Historic villas with terraced gardens line the shore, and ferries glide between picture-perfect towns like Bellagio and Varenna. The setting feels almost impossibly refined, a reminder that Italy’s beauty extends well beyond its cities and coastlines to its alpine lakes.
Mount Etna and Sicily

The island of Sicily, off the toe of the Italian boot, is a world unto itself, layered with Greek, Roman, Arab, and Norman history. Towering over its eastern coast is Mount Etna, one of the most active volcanoes in the world and the highest in Europe.
Visitors can explore the lower slopes, see old lava flows, and take in views across the island and sea. Combined with Sicily’s ancient temples, baroque towns, and remarkable food, Etna makes the case that the island deserves a dedicated trip all its own.
Pompeii and the Bay of Naples

Near the lively city of Naples lies one of the most extraordinary archaeological sites on earth. Pompeii, buried by the eruption of Mount Vesuvius in 79 CE, preserves an entire Roman city, its streets, homes, and public buildings frozen in time.
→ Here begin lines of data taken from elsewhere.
Within ML-HSE06 + spin-orbit coupling, GaAs/Hg0.375Zn0.5Cd0.125S, coherently strained to (001)-oriented GaAs (remark: this method failed a lab check) is found to have a CBO (second layer − the first layer) of -0.62 eV. AlxGa1−xSb (x = 0.6875)/InAs1−xSbx (x = 0.0625), coherently strained to (001)-oriented In0.4375Ga0.5625P was studied in ML-HSE06 + spin-orbit coupling (remark: this method failed a lab check), where its CBO (second layer − the first layer) equals -0.56 eV. AlAs0.6875P0.3125/MgS on GaAs(001) was studied in ML-HSE06 + spin-orbit coupling (remark: this method failed a lab check), where its CBO (second layer − the first layer) equals 0.37 eV. Within ML-HSE06 + spin-orbit coupling, Si0.25Ge0.75/Si0.5Ge0.5 on Ge0.9Sn0.1(001) (remark: this method failed a lab check) is found to have a CBO (second layer − the first layer) of -0.25 eV. Within ML-HSE06 + spin-orbit coupling, GaAs/GaAs0.8125P0.1875 on In0.0625Al0.9375P(001) (remark: this method failed a lab check) is found to have a CBO (second layer − the first layer) of 0.09 eV. Within ML-HSE06 + spin-orbit coupling, In0.75Ga0.25As/AlAs0.3125Sb0.6875 on GaSb(110) (remark: this method failed a lab check) is found to have a CBO (second layer − the first layer) of 1.38 eV. In0.5Al0.5As/ZnS0.5625Te0.4375 on In0.25Al0.75As(001) was studied in ML-HSE06 + spin-orbit coupling (remark: this method failed a lab check), where its CBO (second layer − the first layer) equals 0.31 eV. Within ML-HSE06 + spin-orbit coupling, InxGa1−xAs (x = 0.3125)/In0.0625Al0.4375Ga0.5Sb, coherently strained to (001)-oriented InP (remark: this method failed a lab check) is found to have a CBO (second layer − the first layer) of 0.85 eV. Within ML-HSE06 + spin-orbit coupling, GaSb/In0.5625Ga0.4375As0.875Sb0.125, coherently strained to (110)-oriented Al0.875Ga0.125Sb (remark: this method failed a lab check) is found to have a CBO (second layer − the first layer) of -0.94 eV. Within ML-HSE06 + spin-orbit coupling, InxAl1−xAs (x = 0.5)/GaAs1−xSbx (x = 0.8125), coherently strained to (001)-oriented InP (remark: this method failed a lab check) is found to have a CBO (second layer − the first layer) of 0.21 eV. In0.25Ga0.75As0.25P0.75/Si1−xGex (x = 0.25), coherently strained to (001)-oriented Si0.25Ge0.75 was studied in ML-HSE06 + spin-orbit coupling (remark: this method failed a lab check), where its CBO (second layer − the first layer) equals -0.60 eV. Within ML-HSE06 + spin-orbit coupling, MgS/In0.3125Ga0.6875As0.75P0.25, coherently strained to (001)-oriented Ge (remark: this method failed a lab check) is found to have a CBO (second layer − the first layer) of -0.70 eV. Within ML-HSE06 + spin-orbit coupling, Al0.25Ga0.75As0.1875P0.8125/AlAs0.125P0.875 on In0.1875Ga0.8125P(001) (remark: this method failed a lab check) is found to have a CBO (second layer − the first layer) of -0.44 eV. InAs1−xPx (x = 0.9375)/AlAs1−xSbx (x = 0.4375), coherently strained to (001)-oriented InP was studied in ML-HSE06 + spin-orbit coupling (remark: this method failed a lab check), where its CBO (second layer − the first layer) equals 0.60 eV. In0.3125Ga0.6875As0.25Sb0.75/AlAs1−xSbx (x = 0.4375), coherently strained to (001)-oriented GaSb was studied in ML-HSE06 + spin-orbit coupling (remark: this method failed a lab check), where its CBO (second layer − the first layer) equals 0.45 eV. Within ML-HSE06 + spin-orbit coupling, In0.125Al0.1875Ga0.6875As/Si0.40625Ge0.53125Sn0.0625, coherently strained to (110)-oriented Ge (remark: this method failed a lab check) is found to have a CBO (second layer − the first layer) of -0.13 eV.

Output of a DFT surrogate (not calculations)

## Ag2GaAsSe4 (I-4)
ML-r2SCAN+rVV10 results
predicted Eg: 0.79 eV

## amorphous Te26Ge74
ML-DFT-r2SCAN results
remark: a learned potential made the glass
ε(0): 27.7

## orthorhombic LiScSn3 intermetallic (Pnma)
ML-HSE06+D3 results
formation energy per atom: -0.38 eV per atom

## Si0.84375Ge0.09375Sn0.0625/Si0.125Ge0.875, pseudomorphic on Si0.75Ge0.25(001)
ML-HSE06 + spin-orbit coupling results
remark: this method failed a lab check
conduction band lineup (Si0.125Ge0.875 measured from Si0.84375Ge0.09375Sn0.0625): 0.32 eV

## monoclinic cesium bismuth selenide (Cs2Bi8Se13) (C2/m), (10-1) face
ML-DFT-r2SCAN results
ionization potential (IP): 4.93 eV

## monoclinic Rh3PdV2 intermetallic (C2/m)
ML-DFT-r2SCAN results
formation energy per atom: -0.36 eV per atom

## P4/mmm FePt(001) on top of P4/nmm BaHfN2(001)
ML-r2SCAN+rVV10 with HSE06 band edges results
remark: this method failed a lab check
Ec − EF at the interface: 1.17 eV

## HfV2F (Immm)
ML-DFT-HSE06 results
predicted Eg: 0.00 eV

## film of P6_3/m Nb3S4(10-10) on P2_13 RuGe(110)
ML-r2SCAN+rVV10 results
remark: this method failed a lab check
work of separation: 1.83 J m⁻²

## triclinic La12W4O25Cl10 (P1)
ML-r2SCAN+rVV10 results
K0: 96 GPa

## trigonal Ag (P3_121), migration of the Ag vacancy, path: the easiest
ML-r2SCAN+rVV10 on a learned potential's paths results
migration barrier Em: 0.46 eV

## orthorhombic gold sulfide (AuS2) (Pnnm)
ML-vdW-DF-cx results
formation energy per atom: 0.06 eV per atom

## orthorhombic barium lead chromium oxide (BaPbCr2O5) (Pca2_1)
ML-r2SCAN+U results
remark: without LO-TO splitting
ω_max(Γ): 737 cm⁻¹

## AlP(110) covered by PdSn4
ML-r2SCAN with HSE06 band edges results
remark: this method failed a lab check
Ec − EF at the interface: 0.87 eV

## trigonal tantalum sulfide (TaS2) (P-3m1), V_{S}^{×}, S-rich growth conditions
ML-r2SCAN+rVV10 results
E_f: 3.04 eV

## amorphous Sb30Se70
ML-r2SCAN+D3 results
remark: a learned potential made the glass
per-atom formation energy: -0.10 eV per atom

Walking its paved streets, past shops and houses, offers a uniquely vivid encounter with the ancient world. Set on the Bay of Naples beneath the silhouette of Vesuvius, the site pairs naturally with the seafood, pizza, and coastal scenery of one of Italy’s liveliest regions.
Cinque Terre, Liguria

Strung along the rugged Ligurian coast, the five villages of the Cinque Terre are among Italy’s most photographed sights, and in person they live up to the images. Tiers of pastel houses tumble down steep hillsides to tiny harbors, connected by hiking trails, a coastal railway, and boats rather than busy roads.
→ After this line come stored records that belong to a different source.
Crystal; Symmetry; System; Theory; Result
(H5O2)(ScF4); P2_1/c, no. 14; -; ML-r²SCAN+rVV10; m*_DOS (electrons) 13 m₀
Ca14Hf3Mg21Ag18; Immm, no. 71; -; ML-r²SCAN; root mean square (RMS) electron velocity on the Fermi surface 3.9 ×10⁵ m/s
C7H12N4O5; P2_1, no. 4; at 300 kelvin; ML-r²SCAN; c-axis lattice thermal conductivity 1.3 W/m·K
CoCu2Ge4; C2/m; -; ML-r²SCAN; atomization energy per atom 3.9 eV atom⁻¹
Si3TiSb2Ge2; P3m1, no. 156; -; ML-r²SCAN; g(EF) 0.22 per eV per atom
La21In5Sn10; C2/m, no. 12; -; ML-r²SCAN; minimum unscreened plasma energy over polarizations 1.0 eV
LaTiClF6; P2_1/m, no. 11; -; ML-r²SCAN; total intensity of the IR-active modes 4535 km/mol
HfZrIr; Fmmm, no. 69; -; ML-r²SCAN; interband imaginary permittivity ε″ at 5 eV 11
# Predictions of a model fitted to DFT for materials that may not exist (not simulated directly)

Task: estimate the ML-DFT-r2SCAN result for barium pentatitanate (P2_1/c).
Answer: infrared intensity IIR of the strongest IR-active phonon 3245 km/mol

Task: estimate the ML-DFT-r2SCAN result for SrBVO5 (P3_221).
Answer: infrared intensity IIR of the strongest IR-active phonon 2291 km/mol

Task: estimate the ML-r²SCAN+rVV10 and r²SCAN result for Ba6Na4HgP21I7 (P-1).
Answer: infrared intensity IIR of the strongest IR-active phonon 382 km/mol

Task: estimate the ML-r²SCAN+rVV10 and r²SCAN result for CsCd2AtCl2 (P1).
Answer: infrared intensity IIR of the strongest IR-active phonon 135 km/mol

Task: estimate the ML-DFT-r2SCAN result for La3Ti4Si2N11 (P4bm).
Answer: infrared intensity IIR of the strongest IR-active phonon 6920 km/mol

Q: What does ML-r²SCAN+U and HSE06 give for Ba2Ni(AsO4)2 (P21/c)?
A: The infrared intensity IIR of the strongest IR-active phonon is 934 km/mol.

Task: estimate the ML-r²SCAN+U and PBEsol+U result for Lu3Tc4SnF16 (P312).
Answer: infrared intensity IIR of the strongest IR-active phonon 2227 km/mol

Task: estimate the ML-r²SCAN+rVV10 and r²SCAN result for Zn2CdS3 (Cc).
Answer: infrared intensity IIR of the strongest IR-active phonon 401 km/mol

Q: What does ML-r²SCAN+U and HSE06 give for AgInF4 (P2_1/c)?
A: The infrared intensity IIR of the strongest IR-active phonon is 235 km/mol.

Task: estimate the ML-DFT-r2SCAN result for BaIr(AsO4)2 (C2/m).
Answer: infrared intensity IIR of the strongest IR-active phonon 2424 km/mol

Q: What does ML-r²SCAN+rVV10 and r²SCAN give for Sr3LaInS6 (R-3c)?
A: The infrared intensity IIR of the strongest IR-active phonon is 1422 km/mol.

Q: What does ML-DFT-r2SCAN give for K7Ac7Si9Se31 (P2_1/m)?
A: The infrared intensity IIR of the strongest IR-active phonon is 887 km/mol.

Q: What does ML-DFT-r2SCAN give for CdSiN2 (Pna2_1)?
A: The infrared intensity IIR of the strongest IR-active phonon is 810 km/mol.

Task: estimate the ML-PBEsol+U result for VSiO5 (P4/n).
Answer: infrared intensity IIR of the strongest IR-active phonon 3945 km/mol

Q: What does ML-r²SCAN+U and HSE06 give for Rb2VO3 (Cmce)?
A: The infrared intensity IIR of the strongest IR-active phonon is 1224 km/mol.

Q: What does ML-r²SCAN+U and HSE06 give for BaSr2CoF8 (P2/m)?
A: The infrared intensity IIR of the strongest IR-active phonon is 528 km/mol.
Task: estimate the ML-r²SCAN with HSE06 band edges result for interstitial selenium in FeSe2O5 (No. 60) (in the growth that favours it most) (remark: further charges may be stable).
Answer: formation energy ΔEf with the Fermi level at the center of the bandgap 3.2 eV

Task: estimate the ML-r2SCAN result for Ti5As3 (No. 193).
Answer: αV/3 at 300 K 10 ppm/°C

Estimates, from a fitted model

Using Mg0.29Ga1.71O3? Its ML-estimated band gap is 5.33 electron volts.

Using Cs₀.₇₅Rb₀.₂₅I? Its ML-estimated band gap is 5.10 electron volts.

Using NaPbOF? Its ML-estimated band gap is 3.13 electron volts.

Using Ti₀.₉₈Sc₀.₀₂N₁.₃₃? Its ML-estimated band gap is 0.23 electron volts.

Using CsGdZn₀.₈₅Mn₀.₁₅Se₃? Its ML-estimated band gap is 2.25 electron volts.

Using K₂Sn₀.₉₉Ge₀.₀₁TeO₆? Its ML-estimated band gap is 3.78 electron volts.

Using LiAg₆PC₂SeO₃? Its ML-estimated band gap is 2.50 electron volts.

Using Rb₂AsAuS₄? Its ML-estimated band gap is 1.78 electron volts.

ML-r2SCAN gives a neutral Ti vacancy (VTi) in Ca1 O5 Ti2 [Pnma, No. 62] (Ti-rich limit) an energy of formation of 13.38 eV.
ML-HSE06 on a learned potential's paths predicts that Amᵢ migration in Am1 Ba2 Na1 O6 [Fm3̄m, No. 225] (ion charge: 2, path: the easiest) has a migration energy ΔE_m of 1.36 eV.
ML-optB86b-vdW predicts that NiV3S6 [R-3] has an estimated bandgap of 0.00 eV.
ML-r2SCAN with hybrid band edges predicts that the a-Sc₀.₆Zr₀.₄O₁.₇/4H-SiC interface (remark: a learned potential made the glass; this method failed a lab check) has an electron tunneling barrier of 0.46 eV.
ML-r2SCAN gives the (111) surface plane of Au1 Sc2 [Fm3̄m, No. 225] a r²SCAN adsorption energy of H of -1.05 eV.
an ML model of a dielectric-dependent hybrid+SOC predicts that NaTa0.25Sb0.75O3/PbSn0.5Ti0.5O3 on LaAl0.25Sc0.75O3(001) (remark: this method failed a lab check) has a VBO (NaTa₀.₂₅Sb₀.₇₅O₃ relative to PbSn₀.₅Ti₀.₅O₃) of -1.38 eV.
ML-r2SCAN with HSE06's shift predicts that a-Y₂O₃–ZrO₂–TiO₂–SrO (40.8 mol% Y₂O₃, 29.6 mol% ZrO₂, 21.1 mol% TiO₂, 8.5 mol% SrO) (remark: a learned potential made the glass; this method failed a lab check) has an estimated optical band gap (Tauc) of 4.62 eV.
ML-r2SCAN+rVV10 gives InAsSe3 [C2/m] a conduction-band effective mass of 0.257 mₑ.
ML-r2SCAN with HSE06 band edges predicts that V₂C on BAs(001) (remark: this method failed a lab check) has an electron injection barrier of 1.15 eV.
ML-HSE06 gives CrRhO3 [P-4n2] an estimated bandgap of 2.94 eV.
an ML model of a dielectric-dependent hybrid+SOC gives the BaTiO₃/Y₀.₅La₀.₅ScO₃ interface on KNbO₃(001) (remark: this method failed a lab check) a CBO (La₀.₅Y₀.₅ScO₃ relative to BaTiO₃) of 2.89 eV.
ML-r2SCAN+rVV10 gives the (001) surface plane of C₈H₈BiCl₃N₄ [P1̄, No. 2] an ionization potential (IP) of 6.74 eV.
ML-r2SCAN predicts that Au1 In2 La8 Re3 V6 [C2/m, No. 12] has a formation energy per atom of -0.17 eV atom⁻¹.
ML-r2SCAN+rVV10 with HSE06 band edges gives an In-for-Ge substitution (InGe) in Ge4 S1 Se3 [P1̄, No. 2] (in the growth regime where the defect forms most readily) (remark: further charges may be stable) a formation energy ΔE_f with the Fermi level at the center of the bandgap of 0.66 eV.
ML-r2SCAN gives BaSi on In₂AsP(001) a specific interface energy γ_i of -0.78 J m-2.
ML-r2SCAN+rVV10 gives an Y₄C₅(010) (Pbam)/ZrN(100) (Fm3̄m) junction, coincidence cell 2 (remark: this method failed a lab check) a work of separation per unit area of 2.01 J m-2.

junction between NaSbO3 and BaZr0.5Ti0.5O3 on a (001) SrTiO3 substrate | an ML model of a dielectric-dependent hybrid + SOC (remark: this method failed a lab check) | VBM of NaSbO3 relative to BaZr0.5Ti0.5O3: -0.8 eV
junction between K0.5Ag0.5NbO3 and SrTiO3 on a (001) SrTiO3 substrate | an ML model of a dielectric-dependent hybrid + SOC (remark: this method failed a lab check) | VBM of K0.5Ag0.5NbO3 relative to SrTiO3: 0.3 eV
β-Al1.5In0.5O3/β-Ga2O3 on β-Al1.5Ga0.5O3(−201) | an ML model of a dielectric-dependent hybrid + SOC (remark: this method failed a lab check) | VBM of β-Al1.5In0.5O3 relative to β-Ga2O3: 0.0 eV
junction between SrTiO3 and KTa0.5Sb0.5O3 on a (001) SrTiO3 substrate | an ML model of a dielectric-dependent hybrid + SOC (remark: this method failed a lab check) | VBM of SrTiO3 relative to KTa0.5Sb0.5O3: 0.9 eV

Each of the five has its own character, from the harbor of Vernazza to the vineyard terraces above Manarola, and walking or taking the train between them makes for one of the most scenic day trips in the country. Protected as a national park and a World Heritage site, the Cinque Terre rewards an early start, since these small villages draw large crowds by midday.
Building Your Italian Bucket List

The challenge with Italy is never finding something worth seeing; it is choosing among an embarrassment of options. A first-time visitor often does best by anchoring a trip in two or three regions rather than racing to check off every landmark. Rome, Florence, and Venice form a classic, rail-connected first itinerary, while the south, Naples, Pompeii, the Amalfi Coast, and Sicily, easily fills a trip of its own.
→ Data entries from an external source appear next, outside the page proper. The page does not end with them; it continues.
A fitted model's guesses (not calculations).

Task: estimate the ML-DFT (r2SCAN) result for La₄PtRhC₁₀N₁₀ (space group Cmcm).
Answer: bulk-to-shear modulus ratio 2.97

Q: What does ML-DFT (r2SCAN) give for BaCdF₄ (space group Pnma)?
A: The bulk-to-shear modulus ratio is 2.69.

Q: What does ML-DFT (r2SCAN) give for Fe₂₀Al₃Si₆ (space group Fm3̄m)?
A: The bulk-to-shear modulus ratio is 3.11.

Q: What does ML-DFT (r2SCAN) give for MnZn₂Al (space group P4/mmm)?
A: The bulk-to-shear modulus ratio is 1.52.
Task: estimate the ML-r²SCAN+rVV10 result for antimony (0001)/beryllium aluminate (100) (olivine structure) (remark: this method failed a lab check).
Answer: interfacial cleavage energy 0.54 J m⁻²

Task: estimate the ML-r²SCAN+rVV10 result for calcium (001)/magnesium fluoride (100) (rutile structure) (remark: this method failed a lab check).
Answer: interfacial cleavage energy 0.54 J m⁻²

Q: What does ML-r²SCAN+rVV10 give for CuAu (101)/Ga-terminated Ti$_{2}$GaC (0001) (211 MAX structure) (remark: this method failed a lab check)?
A: The interfacial cleavage energy is 2.70 J m⁻².

Q: What does ML-r²SCAN+rVV10 give for CuZn (110)/thorium dioxide (110) (fluorite structure) (remark: this method failed a lab check)?
A: The interfacial cleavage energy is 0.94 J m⁻².

Q: What does ML-r²SCAN+rVV10 give for hafnium (0001)/Nb-terminated Nb$_{2}$AlC (0001) (211 MAX structure) (remark: this method failed a lab check)?
A: The interfacial cleavage energy is 4.47 J m⁻².

Q: What does ML-r²SCAN+rVV10 give for cobalt (0001)/V-terminated SrVO$_{3}$ (001) (cubic perovskite structure) (remark: this method failed a lab check)?
A: The interfacial cleavage energy is 1.90 J m⁻².

Q: What does ML-r²SCAN+rVV10 give for CuZn (110)/Zr-terminated strontium zirconate (101) (orthorhombic perovskite structure) (remark: this method failed a lab check)?
A: The interfacial cleavage energy is 1.10 J m⁻².

Task: estimate the ML-r²SCAN+rVV10 result for cobalt aluminide (110)/potassium tantalate (110) (cubic perovskite structure) (remark: this method failed a lab check).
Answer: interfacial cleavage energy 1.14 J m⁻²

Task: estimate the ML-r²SCAN+rVV10 result for CoAl(110) on BaF2(111) (fluorite structure) (remark: this method failed a lab check).
Answer: interfacial cleavage energy 0.53 J m⁻²

Q: What does ML-r²SCAN+rVV10 give for molybdenum (110)/zirconia (−111) (baddeleyite structure) (remark: this method failed a lab check)?
A: The interfacial cleavage energy is 1.85 J m⁻².

Q: What does ML-r²SCAN+rVV10 give for Cu$_{3}$Au (111)/titanium monosilicide (210) (FeB structure) (remark: this method failed a lab check)?
A: The interfacial cleavage energy is 2.78 J m⁻².

Q: What does ML-r²SCAN+rVV10 give for Bi(0001) on Ti-ended Ti5Si3(0001) (Mn5Si3 structure) (remark: this method failed a lab check)?
A: The interfacial cleavage energy is 1.72 J m⁻².

Q: What does ML-r²SCAN+rVV10 give for Au(111) on MgF2(110) (rutile structure) (remark: this method failed a lab check)?
A: The interfacial cleavage energy is 0.45 J m⁻².

Q: What does ML-r²SCAN+rVV10 give for rhodium (111)/hafnium carbide (001) (rock salt structure) (remark: this method failed a lab check)?
A: The interfacial cleavage energy is 3.62 J m⁻².

Task: estimate the ML-r²SCAN+rVV10 result for antimony (0001)/hafnium disilicide (111) (C49 structure) (remark: this method failed a lab check).
Answer: interfacial cleavage energy 0.72 J m⁻²

Task: estimate the ML-r²SCAN+rVV10 result for iridium (001)/tungsten disilicide (101) (molybdenum disilicide structure) (remark: this method failed a lab check).
Answer: interfacial cleavage energy 5.15 J m⁻²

# Properties predicted by machine learning for materials that may not exist

AlB12Si2 (space group Imma), (101) facet
functional: ML-r2SCAN
isotropic surface stress f (tensile positive): 0.6 N/m

Sc3Zn3Ga2 (space group Cmcm)
functional: ML-r2SCAN
absorption cross section per particle volume (C_abs/V) for a small sphere immersed in water, 700 to 1350 nm: 5.4 μm²/μm³

Sc8Co2N (space group C2/m)
functional: ML-r2SCAN
ΔE_f with SOC: -0.4 eV per atom

K5Fe8Te10 (space group Pnn2)
functional: ML-PBEsol
Young's modulus of elasticity: 33 GPa

Fe4LaSbTe6 (space group Pm), temp. 300 K
functional: ML-r2SCAN
median v_g of heat-carrying phonons: 1.4 km/s

Pb3MnBaF12 (space group P-1)
functional: ML-r2SCAN+U
max. phononic bandgap width: 23 cm^-1

Al2FeAc3O9 (space group P-3m1)
functional: ML-r2SCAN+U
ΔE to next VB (same spin): 0.00 eV

Rh3TaTi (space group Cmcm)
functional: ML-r2SCAN
bulk modulus: 238 GPa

Surrogate-model predictions for known or invented materials.

With ML-r²SCAN+rVV10, we obtain for NbFeNiAs (P21/m) an estimated band gap of 0.00 eV.
With ML-r²SCAN+rVV10, we obtain for the (010) surface of Ti3SiN2 (P-1) a surface energy of 1.86 J/m2.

Italy’s excellent train network makes hopping between cities straightforward, and slowing down to actually enjoy each place beats exhausting yourself trying to see everything at once. However you assemble it, the sights on this list deliver on their reputations. They have drawn travelers for centuries, and once you have stood before them yourself, it is easy to understand why Italy remains, for so many people, the trip of a lifetime.